If a festival is to command interest, it will do so, either because of its bearing on the general history of the Church, biblical or otherwise, or because of its special connexion with local history. Besides the ordinary and obvious ways by which a Saint’s Day or a Holy Day may be held to qualify under the last heading, there are two less obvious points to be kept in view—namely its popularity in ancient English Kalendars, and in English Church dedications.
He then has a long aside on English churches dedicated to saints and how some of the black letter commemorations weigh in. He mentions the need for the difference between lesser feasts with full readings and collects and for memorials who just get a collect. Significantly, he’s quite adamant that these readings be for the Eucharist and that sanctoral readings should not displace the Office readings (concerning which I heartily concur—our own LFF/HWHM provide Mass propers, not Office propers). Finally, he gets around to the first principle of discernment that he introduced:
If Lesser Feasts are to have some real liturgical commemoration, it will be difficult to admit any to the place, unless it can be shown, not only that there is real historical support for the claimant’s case, but also such a story as can be really edifying. Further, unless there is only a Memorial provided, that story must be at the least one that is capable of association with some available Epistle and Gospel of the “Common.”
In the case of early Martyrs, the only really satisfactory names are those that can produce genuine and approximately contemporary Acts of martyrdom. . . . [A] claim which rests solely on a martyrdom must be judged by the genuineness, and the value from the point of view of edification, of the writings that it produces to support the claim.
But there is a second class of Saints which may claim sympathetic consideration, those whose cult is better evidence than their Acts. The Acts may be legendary, and yet there may be sufficient support for the main facts therein contained, available from good outside evidence to justify the acceptance of the Saint as genuine and worthy of a place in the Kalendar. (Frere, Some Principles, 28-29)
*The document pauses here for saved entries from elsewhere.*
Mo 8.024 15.276 5.434
Mo 6.961 8.406 5.61
Mo 10.634 4.679 5.739
Mo 15.43 12.619 5.769
Mo 10.51 14.456 5.756
Mo 1.175 3.158 5.869
Mo 6.663 1.369 6.062
Mo 6.104 11.291 6.057
Mo 9.404 7.596 6.169
Mo 5.602 4.114 6.46
Mo 8.45 10.522 6.568
Mo 3.498 2.303 6.704
Mo 4.158 6.69 6.711
Mo 11.871 7.021 6.749
Mo 13.961 8.869 6.799
Mo 5.804 13.747 6.792
Mo 15.385 15.566 6.753
Mo 8.206 3.479 7.109
Mo 1.873 5.177 7.139
Mo 12.795 11.69 7.076
Mo 10.733 9.717 7.181
Mo 6.804 6.287 7.438
Mo 8.391 13.032 7.564
Mo 5.176 8.881 7.733
Mo 3.526 11.255 7.808
Mo 6.768 15.801 7.807
Mo 10.851 3.125 7.882
Mo 13.336 14.254 7.955
Mo 5.749 1.886 8.233
Mo 9.317 5.796 8.178
Mo 4.202 4.587 8.429
Mo 7.794 8.555 8.469
Mo 2.532 7.18 8.645
Mo 10.855 12.5 8.633
Mo 6.05 11.212 8.689
Mo 9.248 15.204 8.69
Mo 12.708 9.744 8.794
Mo 4.156 13.82 8.828
Mo 8.338 1.559 9.008
Mo 1.7 2.944 8.975
Mo 11.799 5.471 9.161
Mo 6.758 4.238 9.27
Mo 10.217 8.106 9.327
Mo 5.157 6.891 9.532
Mo 8.523 10.843 9.55
Mo 3.437 9.494 9.698
Mo 6.771 13.556 9.715
Mo 13.506 12.189 9.825
Mo 11.733 14.803 9.931
Mo 5.024 16.178 9.868
Mo 4.169 2.551 10.117
Mo 9.271 3.857 10.096
Mo 2.526 5.19 10.324
Mo 7.663 6.545 10.363
Mo 12.635 7.805 10.525
Mo 5.994 9.209 10.591
Mo 10.958 10.51 10.571
Mo 4.257 11.867 10.728
Mo 9.252 13.193 10.664
Mo 14.321 14.507 10.881
Mo 7.568 15.849 10.859
Mo 6.75 2.225 11.098
Mo -0.002 3.525 11.051
Mo 5.1 4.88 11.319
Mo 10.133 6.167 11.269
Mo 3.426 7.531 11.517
Mo 8.479 8.852 11.48
Mo 6.782 11.528 11.649
Mo 13.51 10.196 11.659
Mo 11.784 12.836 11.736
Mo 5.072 14.184 11.805
Mo 10.088 15.491 11.888
Mo 9.28 1.882 11.995
Mo 2.523 3.202 12.101
Mo 7.622 4.536 12.225
Mo 0.846 5.84 12.3
Mo 5.954 7.199 12.453
Mo 10.961 8.51 12.46
Mo 4.258 9.872 12.612
Mo 9.278 11.186 12.591
Mo 14.342 12.527 12.762
Mo 7.591 13.845 12.751
Mo 12.642 15.172 12.912
Mo 5.905 16.493 12.942
Mo 5.071 2.878 13.116
Mo 10.126 4.194 13.155
Mo 3.394 5.526 13.317
Mo 8.458 6.854 13.364
Mo 1.706 8.186 13.483
Mo 6.777 9.527 13.552
Mo 11.8 10.853 13.597
Mo 5.08 12.196 13.709
Mo 10.105 13.507 13.75
Mo 15.177 14.849 13.887
Mo 8.423 16.163 13.932
Mo 7.605 2.551 14.092
Mo 0.849 3.86 14.135
Mo 5.93 5.201 14.303
Mo 10.96 6.517 14.323
Mo 4.247 7.861 14.481
Mo 9.28 9.184 14.487
Mo 2.553 10.526 14.624
Mo 7.587 11.847 14.65
Mo 12.647 13.184 14.76
Mo 5.905 14.51 14.84
Mo 10.964 15.834 14.94
Mo -1.666 2.214 15.043
Mo 3.389 3.539 15.147
Mo 8.447 4.863 15.246
Mo 1.706 6.19 15.326
Mo 6.765 7.526 15.436
Mo 11.799 8.848 15.463
Mo 5.073 10.189 15.6
Mo 10.106 11.512 15.605
Mo 3.393 12.857 15.763
Mo 8.423 14.172 15.784
Mo 13.504 15.513 15.951
Mo 6.747 16.823 15.994
Mo 5.929 3.211 16.154
Mo -0.825 4.524 16.199
Mo 4.247 5.867 16.337
Mo 9.272 7.178 16.377
Mo 2.553 8.52 16.49
Mo 7.576 9.846 16.534
Mo 12.647 11.187 16.604
Mo 5.895 12.519 16.723
Mo 10.959 13.847 16.769
Mo 4.227 15.18 16.932
Mo 9.282 16.495 16.971
Mo 8.448 2.88 17.145
Mo 1.71 4.202 17.175
Mo 6.761 5.529 17.336
Mo 0.011 6.847 17.325
Mo 5.075 8.188 17.495
Mo 10.094 9.501 17.474
Mo 3.391 10.863 17.626
Mo 8.399 12.174 17.634
Mo 13.507 13.533 17.786
Mo 6.73 14.837 17.862
Mo 11.83 16.172 17.986
Mo 5.073 17.491 18.092
Mo 4.264 3.883 18.198
Mo 9.281 5.189 18.282
Mo 2.568 6.538 18.351
Mo 7.571 7.845 18.437
Mo 0.843 9.177 18.428
Mo 5.873 10.521 18.607
Mo 10.926 11.842 18.569
Mo 4.22 13.207 18.817
Mo 9.252 14.493 18.767
Mo 14.355 15.848 19.035
Mo 7.603 17.148 18.988
Mo 6.785 3.525 19.228
Mo 0.032 4.867 19.205
Mo 5.101 6.181 19.423
Mo 10.096 7.507 19.359
Mo 3.395 8.863 19.516
Mo 8.358 10.164 19.495
Mo 1.718 11.569 19.562
Mo 6.689 12.829 19.724
Mo 11.826 14.184 19.762
Mo 5.081 15.516 19.991
Mo 10.184 16.822 19.97
Mo 9.329 3.195 20.218
Mo 2.619 4.57 20.156
Mo 0.846 7.185 20.262
Mo 7.582 5.817 20.371
Mo 10.915 9.879 20.388
Mo 5.83 8.53 20.537
Mo 9.195 12.482 20.554
Mo 4.135 11.267 20.759
Mo 7.595 15.135 20.817
Mo 2.553 13.903 20.926
Mo 12.653 16.429 21.112
Mo 6.014 17.814 21.078
Mo 10.197 5.553 21.258
Mo 1.644 9.629 21.293
Mo 5.104 4.169 21.397
Mo 8.302 8.161 21.398
Mo 11.821 12.194 21.442
Mo 3.498 6.874 21.454
Mo 6.559 10.818 21.618
Mo 10.151 14.786 21.658
Mo 5.036 13.578 21.909
Mo 8.603 17.487 21.854
Mo 1.017 5.119 22.132
Mo 3.501 16.248 22.204
Mo 7.585 3.572 22.28
Mo 10.827 8.119 22.279
Mo 9.177 10.493 22.353
Mo 5.962 6.341 22.522
Mo 7.549 13.086 22.648
Mo 3.62 9.656 22.906
Mo 12.48 14.196 22.947
Mo 1.558 7.683 23.01
Mo 6.147 15.894 22.977
Mo -1.032 3.807 23.333
Mo 8.548 5.626 23.295
Mo 0.392 10.504 23.287
Mo 2.481 12.353 23.338
Mo 10.194 12.683 23.376
Mo 10.854 17.07 23.382
Mo 5.902 8.851 23.518
Mo 8.751 15.26 23.626
Mo 4.949 11.777 23.917
Mo 8.249 8.083 24.029
Mo 7.69 18.004 24.025
Mo 13.177 16.216 24.218
Mo 3.843 4.917 24.331
Mo -1.077 6.754 24.318
Mo 3.719 14.694 24.348
Mo 7.392 10.967 24.477
Mo 6.329 4.097 24.653
Mo 1.294 5.775 24.661
Mo 9.861 9.939 24.843
Mo 6.298 13.898 24.87
Mo 2.969 17.995 25.046
Mo 3.213 7.908 25.123
Mo 0.527 8.783 25.138
Mo 5.603 6.919 25.391
Mo 8.837 12.995 25.407
Mo 5.345 16.849 25.378
Mo 11.541 11.89 25.501
Mo 2.292 10.828 25.602
Mo 10.651 14.919 25.735
Mo 8.047 5.96 25.835
Mo 7.905 15.935 25.817
Mo 4.777 9.9 25.922
Mo -1.264 4.892 26.041
Mo 1.332 13.897 26.041
Mo 7.269 8.944 26.347
Mo 3.813 12.85 26.344
Mo 9.74 17.914 26.314
Mo 1.242 3.901 26.364
Mo 12.211 16.923 26.573
Mo 9.782 7.908 26.667
Mo 6.339 11.902 26.774
Mo 0.508 6.896 26.939
Mo 2.932 15.868 26.912
Mo 3.057 5.921 27.028
Mo 5.488 4.924 27.2
Mo 8.939 10.917 27.156
Mo 5.413 14.875 27.226
Mo -0.299 9.901 27.407
Mo 13.89 18.865 27.54
Mo 2.233 8.905 27.605
Mo 7.996 13.919 27.605
Mo 4.713 7.911 27.835
Mo 10.598 12.921 27.812
Mo 4.606 17.859 27.802
Mo 7.214 6.922 28.148
Mo 1.343 11.897 28.065
Mo 7.142 16.884 28.097
Mo 3.852 10.898 28.335
Mo 9.726 15.906 28.259
Mo -2.046 5.919 28.447
Mo 12.219 14.897 28.49
Mo 0.461 4.923 28.7
Mo 6.383 9.911 28.668
Mo 2.946 13.88 28.793
Mo 8.885 18.876 28.86
Mo 8.927 8.919 28.999
Mo 5.482 12.896 29.125
Mo 11.373 17.877 29.052
Mo -0.336 7.917 29.27
Mo 2.098 16.871 29.328
Mo 2.192 6.914 29.483
Mo 8.039 11.908 29.455
Mo 4.623 15.879 29.638
Mo 4.691 5.921 29.68
Mo 10.591 10.911 29.749
Mo 7.196 4.926 29.943
Mo 7.151 14.893 29.928
Mo 1.33 9.893 30

A form of the boundary (Mo366), relaxed in r2SCAN:
366
Lattice="11.7891 0 -0.0021 5.8946 14.9454 0.0026 -3.493 -1.7113 32.9396" pbc="T T T"
Mo 10.113 6.971 0.142
Mo 15.957 11.943 0.088
Mo 4.244 2.004 0.166
Mo 6.697 10.952 0.332
Mo 6.757 1.006 0.445
Mo 12.652 5.985 0.423
Mo 9.234 9.956 0.593
Mo 9.258 0 0.69
Mo 3.408 4.993 0.717
Mo 11.767 8.958 0.89
Mo 5.866 13.947 0.895
Mo 5.937 3.997 1.022
Mo 8.394 12.94 1.116
Mo 14.314 7.964 1.198
Mo 8.453 2.989 1.293
Mo 10.917 11.949 1.385
Mo 10.953 1.996 1.514
Mo 5.064 6.978 1.504
Mo 1.71 1.004 1.707
Mo 13.438 10.947 1.672
Mo 7.59 5.973 1.795
Mo 4.221 0.015 1.964
Mo 4.168 9.955 1.968
Mo 10.103 4.97 2.061
Mo 12.633 13.945 2.236
Mo 12.674 3.998 2.286
Mo 6.696 8.958 2.252
Mo 9.226 7.962 2.503
Mo 15.114 12.952 2.497
Mo 3.445 3.012 2.595
Mo 5.815 11.952 2.713
Mo 11.782 6.972 2.789
Mo 5.948 2.014 2.858
Mo 8.347 10.954 2.944
Mo 2.575 5.983 3.121
Mo 8.445 1.006 3.168
Mo 10.899 9.953 3.228
Mo 10.892 0.005 3.322
Mo 5.111 5.012 3.448
Mo 7.55 13.958 3.445
Mo 13.455 8.95 3.576
Mo 10.072 12.962 3.723
Mo 7.601 3.981 3.774
Mo 4.193 7.974 3.928
Mo 0.916 2.013 4.029
Mo 10.08 2.944 4.011
Mo 12.611 11.934 4.044
Mo 6.709 6.987 4.211
Mo 3.45 1.034 4.378
Mo 9.237 5.953 4.439
Mo 15.072 10.938 4.352
Mo 5.926 -0.042 4.591
Mo 11.86 4.937 4.587
Mo 5.787 9.972 4.63
Mo 8.367 8.996 4.866
Mo 2.678 4.015 5.001
Mo 14.28 13.92 4.982
Mo 10.871 7.978 5.123
Mo 4.89 12.963 5.108
Mo 7.486 12.027 5.234
Mo 5.133 3.011 5.355
Mo 13.474 6.955 5.463
Mo 9.978 11.032 5.509
Mo 0.867 0.1 5.704
Mo 7.577 1.877 5.694
Mo 4.248 6.097 5.94
Mo 12.515 9.916 5.873
Mo 10.073 0.965 6.022
Mo 9.144 14.038 6.063
Mo 12.094 2.858 6.349
Mo 6.74 5.016 6.258
Mo 3.189 9.025 6.388
Mo 11.713 12.7 6.41
Mo 9.052 3.85 6.586
Mo 8.466 7.146 6.711
Mo 5.761 8.134 6.735
Mo 10.985 5.664 6.784
Mo 14.16 11.941 6.91
Mo 3.117 2.078 7
Mo 4.805 11.009 6.953
Mo 5.294 0.316 7.055
Mo 7.584 10.203 7.063
Mo 1.789 4.936 7.355
Mo 6.477 13.152 7.371
Mo 12.225 7.754 7.668
Mo 10.375 9.988 7.79
Mo 13.79 14.499 7.805
Mo 6.336 2.378 8.02
Mo 8.982 12.551 8.02
Mo 4.398 4.471 8.082
Mo 0.989 0.76 8.21
Mo 2.979 7.237 8.37
Mo 11.1 3.323 8.482
Mo 9.466 5.944 8.732
Mo 13.088 9.994 8.705
Mo 8.774 1.706 8.891
Mo 7.87 8.484 8.865
Mo 11.421 12.624 8.936
Mo 16.233 13.883 8.878
Mo 3.632 0.291 9.066
Mo 5.462 6.808 9.148
Mo 6.323 11.185 9.068
Mo 1.927 2.988 9.248
Mo 7.102 4.379 9.294
Mo 12.157 5.678 9.514
Mo 3.818 9.611 9.459
Mo 10.487 8.255 9.704
Mo 13.85 12.28 9.827
Mo 6.269 0.054 9.946
Mo 8.828 10.858 9.914
Mo 4.513 2.64 10.094
Mo 7.125 13.597 10.078
Mo 11.226 1.269 10.181
Mo 2.89 5.296 10.301
Mo 9.579 3.961 10.41
Mo 7.887 6.59 10.623
Mo 13.062 7.976 10.569
Mo 6.217 9.226 10.745
Mo 11.344 10.595 10.774
Mo 4.542 11.943 10.824
Mo 8.741 -0.332 10.909
Mo 9.648 13.265 10.945
Mo 2.024 0.974 11.109
Mo 7.066 2.328 11.098
Mo 12.146 3.648 11.326
Mo 5.376 4.944 11.275
Mo 3.738 7.613 11.437
Mo 10.495 6.313 11.559
Mo 8.799 8.939 11.742
Mo 13.867 10.278 11.699
Mo 7.112 11.61 11.904
Mo 12.175 12.936 11.888
Mo 4.573 0.65 12.033
Mo 5.382 14.248 11.987
Mo 9.585 1.959 12.14
Mo 2.882 3.304 12.208
Mo 7.918 4.615 12.368
Mo 13.021 5.966 12.44
Mo 6.223 7.264 12.521
Mo 11.341 8.627 12.647
Mo 4.555 9.938 12.681
Mo 9.649 11.286 12.833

As far as additions of black letter days go, Frere first begins by going through the English church dedications of people not yet in the kalendar. Then he recommends some of the great teachers of the Church, particularly those of the East. Monastics also get added. Then he notes, “Apart from martyrdom, it is rare that anyone should obtain this pre-eminence except by being either royal, episcopal, or monastic. Again, virginity has hitherto had more than its share of representation, and saintly motherhood has had less” (Frere, Some Principles, 61). He recommends Monnica and Margaret of Scotland for this last group and also Katharine of Siena. Lastly, he makes recommendations of some local—i.e., English, Scottish, and Welsh—folks. A few post-Reformation names are forwarded too.
What’s so important about this particular chapter is the weight that it has had on subsequent discussions. When you look at the kalendar of the Proposed 1928 revision, it largely reflects Frere’s list. Even more telling, Prayer Book Studies IX on the Calendar cites this work frequently and the Calendar of the ’79 BCP is indebted to it. Furthermore, most of those left off the BCP Calendar are added back through LFF or HWHM.
What bothers me about this chapter is the apparent lack of theology or theological thinking. Apart from a few references to historicity and edification, there is no reflection on why and how saints are edifying and what that contributes to the discussion. I’ll suggest—and address at a future point—how this lack of theological reflection flows into PBS9 and subsequent Episcopal discussions of our Calendar.